### SOURCE DOCUMENT
=== Begin Enclosure ===

It has been a while since I wrote my last blog on API > CLI > Space Exploration. I was sooo exhilarated in passing my first capstone project, and now slowly diving into the world of SQL (Structured Query Language), ORM (Object Relational Mapping), Dynamic ORMs, Rake and Active Record.

Understanding SQL is imperative to managing databases. Now I know how to Create, Read, Update and Delete (CRUD) database inputs. Special thanks to DB Browser for SQLite. After one week of exposure, I feel comfortable with basic SQL queries, aggregate functions, complex joins, grouping and sorting data. ORM is where SQL (the database systems) and Ruby Object-Oriented Programming (OOP) communicate with one another. Ruby does not store or manage this data directly. However, with the amazing Ruby gem sqlite3 and a database connection being fully established, it allows us to CRUD our database inputs with Ruby OOP methods. Persisting more data will result in a more complex application, and ORM design pattern is essential to the implementation effort. I find meta-programming for abstract ORM is highly challenging (and fun!). As a novice programmer, this meta-programming exercise is my first exposure, and a great foundation to fully grasp how Active Record works in the background.

=== End Enclosure ===

### TASK STATEMENT
According to the blog post on SQL and ORM, which Ruby gem, along with a fully established database connection, makes it possible to CRUD database inputs with Ruby OOP methods?

### DATA FOR REVIEW
=== Begin Enclosure ===

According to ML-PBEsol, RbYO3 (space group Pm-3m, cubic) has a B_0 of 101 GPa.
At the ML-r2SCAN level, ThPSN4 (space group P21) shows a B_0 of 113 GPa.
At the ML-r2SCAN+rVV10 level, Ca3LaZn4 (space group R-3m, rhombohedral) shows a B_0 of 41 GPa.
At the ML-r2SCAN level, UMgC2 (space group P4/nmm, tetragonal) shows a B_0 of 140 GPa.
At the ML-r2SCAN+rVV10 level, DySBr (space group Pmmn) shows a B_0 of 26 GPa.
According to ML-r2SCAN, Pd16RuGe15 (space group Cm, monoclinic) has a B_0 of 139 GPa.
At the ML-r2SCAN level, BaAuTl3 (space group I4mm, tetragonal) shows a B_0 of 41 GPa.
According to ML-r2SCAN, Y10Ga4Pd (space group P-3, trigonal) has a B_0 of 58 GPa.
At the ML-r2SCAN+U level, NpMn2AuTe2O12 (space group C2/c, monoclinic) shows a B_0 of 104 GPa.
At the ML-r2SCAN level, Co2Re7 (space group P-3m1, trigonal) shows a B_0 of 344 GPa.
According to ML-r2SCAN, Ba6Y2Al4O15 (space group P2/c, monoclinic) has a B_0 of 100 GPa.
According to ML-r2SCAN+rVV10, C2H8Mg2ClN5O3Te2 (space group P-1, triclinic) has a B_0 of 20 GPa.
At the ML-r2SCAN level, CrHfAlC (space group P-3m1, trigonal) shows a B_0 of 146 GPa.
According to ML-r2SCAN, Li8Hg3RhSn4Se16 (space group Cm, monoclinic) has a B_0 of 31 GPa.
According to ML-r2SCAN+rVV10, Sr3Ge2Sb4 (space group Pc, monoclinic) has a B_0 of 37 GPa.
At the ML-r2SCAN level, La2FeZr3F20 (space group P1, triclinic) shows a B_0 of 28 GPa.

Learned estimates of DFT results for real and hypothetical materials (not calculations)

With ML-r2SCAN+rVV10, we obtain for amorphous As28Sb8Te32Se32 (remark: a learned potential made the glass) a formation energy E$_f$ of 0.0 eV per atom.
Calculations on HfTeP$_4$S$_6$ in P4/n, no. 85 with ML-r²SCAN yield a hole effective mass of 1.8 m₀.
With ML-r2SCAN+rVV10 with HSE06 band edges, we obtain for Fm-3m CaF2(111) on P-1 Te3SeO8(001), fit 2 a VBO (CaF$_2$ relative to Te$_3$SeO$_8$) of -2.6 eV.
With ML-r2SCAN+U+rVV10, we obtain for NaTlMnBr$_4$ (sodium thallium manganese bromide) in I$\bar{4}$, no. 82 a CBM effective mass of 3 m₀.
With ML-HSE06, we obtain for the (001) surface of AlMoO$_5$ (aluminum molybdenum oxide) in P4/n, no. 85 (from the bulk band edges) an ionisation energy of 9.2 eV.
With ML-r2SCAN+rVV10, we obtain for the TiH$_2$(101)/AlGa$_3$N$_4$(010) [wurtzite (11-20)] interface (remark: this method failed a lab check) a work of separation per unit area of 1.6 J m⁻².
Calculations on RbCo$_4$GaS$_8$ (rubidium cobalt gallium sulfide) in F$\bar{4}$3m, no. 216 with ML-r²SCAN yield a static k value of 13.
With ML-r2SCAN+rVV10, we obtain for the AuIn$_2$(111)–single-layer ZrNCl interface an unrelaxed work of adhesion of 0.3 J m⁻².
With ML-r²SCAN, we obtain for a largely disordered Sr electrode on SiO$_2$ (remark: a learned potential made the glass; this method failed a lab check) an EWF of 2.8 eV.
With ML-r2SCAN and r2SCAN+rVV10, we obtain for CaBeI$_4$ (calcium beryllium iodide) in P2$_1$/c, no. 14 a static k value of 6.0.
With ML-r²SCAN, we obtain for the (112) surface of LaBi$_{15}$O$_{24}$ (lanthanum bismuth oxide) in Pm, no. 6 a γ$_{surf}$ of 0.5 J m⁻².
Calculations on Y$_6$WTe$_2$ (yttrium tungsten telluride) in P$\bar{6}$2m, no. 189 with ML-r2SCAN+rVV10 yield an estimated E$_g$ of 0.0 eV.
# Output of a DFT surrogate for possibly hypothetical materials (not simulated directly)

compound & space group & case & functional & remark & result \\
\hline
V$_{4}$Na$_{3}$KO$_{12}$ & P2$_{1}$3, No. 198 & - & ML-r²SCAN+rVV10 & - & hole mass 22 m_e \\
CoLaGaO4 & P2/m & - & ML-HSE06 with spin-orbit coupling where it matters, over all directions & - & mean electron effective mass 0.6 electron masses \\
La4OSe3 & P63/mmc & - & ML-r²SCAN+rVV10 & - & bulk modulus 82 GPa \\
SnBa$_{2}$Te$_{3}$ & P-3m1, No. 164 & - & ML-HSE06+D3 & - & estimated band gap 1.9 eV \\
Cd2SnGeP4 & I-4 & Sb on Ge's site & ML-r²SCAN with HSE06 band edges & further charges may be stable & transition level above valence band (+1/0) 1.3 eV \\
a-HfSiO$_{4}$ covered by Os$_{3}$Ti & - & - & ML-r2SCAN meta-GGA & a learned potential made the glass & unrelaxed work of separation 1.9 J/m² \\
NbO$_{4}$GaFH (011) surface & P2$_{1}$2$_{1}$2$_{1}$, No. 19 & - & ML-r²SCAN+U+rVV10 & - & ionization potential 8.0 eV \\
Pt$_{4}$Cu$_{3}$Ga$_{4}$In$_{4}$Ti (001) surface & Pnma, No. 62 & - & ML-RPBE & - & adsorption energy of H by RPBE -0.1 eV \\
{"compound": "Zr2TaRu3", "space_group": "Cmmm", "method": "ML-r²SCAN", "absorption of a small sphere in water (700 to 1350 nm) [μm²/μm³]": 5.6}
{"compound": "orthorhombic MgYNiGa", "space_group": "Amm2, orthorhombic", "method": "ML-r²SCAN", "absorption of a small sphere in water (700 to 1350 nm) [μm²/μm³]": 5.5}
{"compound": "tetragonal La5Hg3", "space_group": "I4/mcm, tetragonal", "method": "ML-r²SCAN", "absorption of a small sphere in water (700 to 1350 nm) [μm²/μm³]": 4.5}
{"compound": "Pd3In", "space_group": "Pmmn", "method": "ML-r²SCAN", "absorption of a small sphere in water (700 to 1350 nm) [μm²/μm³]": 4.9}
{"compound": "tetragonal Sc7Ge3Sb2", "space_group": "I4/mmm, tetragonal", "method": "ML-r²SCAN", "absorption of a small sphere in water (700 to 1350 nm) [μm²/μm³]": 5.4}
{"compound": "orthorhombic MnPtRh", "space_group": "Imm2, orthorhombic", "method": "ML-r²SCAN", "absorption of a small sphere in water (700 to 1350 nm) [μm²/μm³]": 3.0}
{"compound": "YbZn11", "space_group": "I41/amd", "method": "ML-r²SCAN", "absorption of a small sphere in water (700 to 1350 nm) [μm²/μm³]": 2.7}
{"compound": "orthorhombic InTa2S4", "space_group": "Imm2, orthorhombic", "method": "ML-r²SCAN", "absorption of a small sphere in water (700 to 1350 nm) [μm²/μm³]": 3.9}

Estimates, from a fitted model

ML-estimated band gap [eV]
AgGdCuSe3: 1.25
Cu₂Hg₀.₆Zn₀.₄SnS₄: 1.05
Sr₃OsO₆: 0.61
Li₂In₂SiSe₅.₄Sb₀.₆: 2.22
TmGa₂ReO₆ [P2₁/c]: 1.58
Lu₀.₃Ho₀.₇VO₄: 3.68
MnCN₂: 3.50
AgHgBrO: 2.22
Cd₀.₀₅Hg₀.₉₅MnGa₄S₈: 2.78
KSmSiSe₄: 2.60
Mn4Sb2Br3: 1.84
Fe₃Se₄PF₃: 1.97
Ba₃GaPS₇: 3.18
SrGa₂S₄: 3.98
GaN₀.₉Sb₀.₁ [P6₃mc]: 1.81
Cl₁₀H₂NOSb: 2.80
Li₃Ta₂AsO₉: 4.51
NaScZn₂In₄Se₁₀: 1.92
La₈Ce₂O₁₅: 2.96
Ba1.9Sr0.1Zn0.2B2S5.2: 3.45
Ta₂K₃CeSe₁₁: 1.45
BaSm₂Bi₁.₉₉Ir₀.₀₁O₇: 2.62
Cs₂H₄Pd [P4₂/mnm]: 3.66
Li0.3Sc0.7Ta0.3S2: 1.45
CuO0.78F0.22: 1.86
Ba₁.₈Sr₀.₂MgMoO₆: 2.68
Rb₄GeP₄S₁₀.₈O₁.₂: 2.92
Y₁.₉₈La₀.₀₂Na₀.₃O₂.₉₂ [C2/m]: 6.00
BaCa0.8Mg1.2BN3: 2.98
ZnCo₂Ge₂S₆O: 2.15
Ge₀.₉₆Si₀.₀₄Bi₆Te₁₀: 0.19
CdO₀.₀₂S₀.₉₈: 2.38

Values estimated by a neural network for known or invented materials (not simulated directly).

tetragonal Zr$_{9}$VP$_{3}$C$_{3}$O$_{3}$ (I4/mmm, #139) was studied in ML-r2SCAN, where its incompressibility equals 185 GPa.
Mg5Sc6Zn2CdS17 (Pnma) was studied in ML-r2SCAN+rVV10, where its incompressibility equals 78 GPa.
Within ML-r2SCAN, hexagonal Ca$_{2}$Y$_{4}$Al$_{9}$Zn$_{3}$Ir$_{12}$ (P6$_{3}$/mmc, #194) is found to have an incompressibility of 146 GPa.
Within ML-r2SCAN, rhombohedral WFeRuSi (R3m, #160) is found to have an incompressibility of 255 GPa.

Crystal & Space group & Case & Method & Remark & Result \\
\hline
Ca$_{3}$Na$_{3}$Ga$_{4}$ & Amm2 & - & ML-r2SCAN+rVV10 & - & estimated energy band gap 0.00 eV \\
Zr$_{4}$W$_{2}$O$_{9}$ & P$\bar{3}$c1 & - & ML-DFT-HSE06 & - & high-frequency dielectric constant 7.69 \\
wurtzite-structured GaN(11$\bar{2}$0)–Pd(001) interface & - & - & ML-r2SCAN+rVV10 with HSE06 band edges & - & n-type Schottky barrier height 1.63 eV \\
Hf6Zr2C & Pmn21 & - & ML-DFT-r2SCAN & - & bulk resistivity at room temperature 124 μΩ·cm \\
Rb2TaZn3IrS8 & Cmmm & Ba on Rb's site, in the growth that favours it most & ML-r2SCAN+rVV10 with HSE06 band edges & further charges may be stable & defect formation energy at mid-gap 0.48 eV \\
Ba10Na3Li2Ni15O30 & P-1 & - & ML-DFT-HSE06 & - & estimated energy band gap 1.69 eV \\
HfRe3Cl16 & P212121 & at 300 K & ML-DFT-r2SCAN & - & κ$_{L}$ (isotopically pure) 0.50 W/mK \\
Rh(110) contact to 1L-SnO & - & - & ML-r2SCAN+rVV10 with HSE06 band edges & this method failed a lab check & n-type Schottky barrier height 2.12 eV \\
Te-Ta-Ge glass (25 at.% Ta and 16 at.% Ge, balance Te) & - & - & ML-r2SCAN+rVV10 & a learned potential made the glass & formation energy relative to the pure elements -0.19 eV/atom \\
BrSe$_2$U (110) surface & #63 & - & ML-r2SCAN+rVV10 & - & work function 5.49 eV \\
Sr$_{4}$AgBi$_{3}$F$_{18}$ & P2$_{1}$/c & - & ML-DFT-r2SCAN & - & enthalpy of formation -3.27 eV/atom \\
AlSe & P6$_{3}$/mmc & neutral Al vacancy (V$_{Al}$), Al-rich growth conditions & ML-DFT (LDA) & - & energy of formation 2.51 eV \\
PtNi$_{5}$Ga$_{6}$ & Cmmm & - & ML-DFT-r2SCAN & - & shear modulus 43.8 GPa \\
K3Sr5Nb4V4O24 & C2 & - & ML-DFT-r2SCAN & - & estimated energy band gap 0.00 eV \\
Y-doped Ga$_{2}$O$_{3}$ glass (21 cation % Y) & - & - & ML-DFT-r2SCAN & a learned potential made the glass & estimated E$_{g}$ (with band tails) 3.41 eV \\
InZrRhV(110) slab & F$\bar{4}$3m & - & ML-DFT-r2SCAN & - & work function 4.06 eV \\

=== End Enclosure ===

### RESPONSE TO THIS TASK
The sqlite3 gem.